6.3    If the Customer provides an approved purchase order to the Supplier, the Supplier shall invoice the Customer, on the applicable due dates according to the Order Form or as otherwise agreed between the parties, and the Customer shall pay each invoice within 30 days after the date of such invoice.

6.4   If the Supplier has not received payment within 30 days after the date of voice, it may charge Customer interest, which shall accrue on a daily basis, on such due amounts at a monthly rate equal to 1%, commencing on the due date and continuing until fully paid, whether before or after judgment.

6.5   All amounts and fees stated or referred to in this Agreement:

(a)     shall be payable in pounds sterling, unless otherwise provided in the Order Form or other related agreement made in writing by the parties; and

(b)     are exclusive of value added tax, which shall be added to the Supplier’s invoice(s) at the appropriate rate, if applicable.

6.6   Supplier may, once per annum, increase Customer’s Subscription Fees in line with Supplier’s then current list price, unless otherwise agreed in writing between the parties. If any increase applies to Customer, Supplier will notify Customer at least 30 (thirty) days in advance of the increased Subscription Fees taking effect.

7.         Proprietary rights

7.1    The Customer acknowledges and agrees that the Supplier and/or its licensors own all intellectual property rights in and to the Services, including any modifications or improvements made thereto before or during the term of the Agreement and regardless of which party made them. Except as expressly stated in this Agreement, this Agreement does not grant the Customer any rights to, under or in, any patents, copyright, database right, trade secrets, trade names, trademarks (whether registered or unregistered), or any other rights or licences in respect of the Services.

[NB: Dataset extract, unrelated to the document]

Formula & Case & Method & Remark & E_segr vs interstitial solute in bulk CuAl₂ (<0 = bound) [eV] \\
\hline
interstitial N at the metastable form of the Σ5 (310)[001] symmetric tilt grain boundary in θ-CuAl2 & preferred interstitial site, areal solute density 1/0.91 nm⁻² & DFT (r2SCAN) & not checked against measurements; a lower structure may exist & -0.52 \\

8.         Confidentiality

8.1  Each party may be given access to Confidential Information from the other party in order to perform its obligations under this Agreement. A party’s Confidential Information shall not be deemed to include information that:

(a)    is or becomes publicly known other than through any act or omission of the receiving party;

(b)    was in the other party’s lawful possession before the disclosure;

(c)    is lawfully disclosed to the receiving party by a third party without restriction on disclosure; or

(d)   is independently developed by the receiving party, which independent development can be shown by written evidence.

8.2   Subject to clause 8.4, each party shall hold the other’s Confidential Information in strict confidence and not make the other’s Confidential Information available to any third party, or use the other’s Confidential Information for any purpose other than for purposes of this Agreement.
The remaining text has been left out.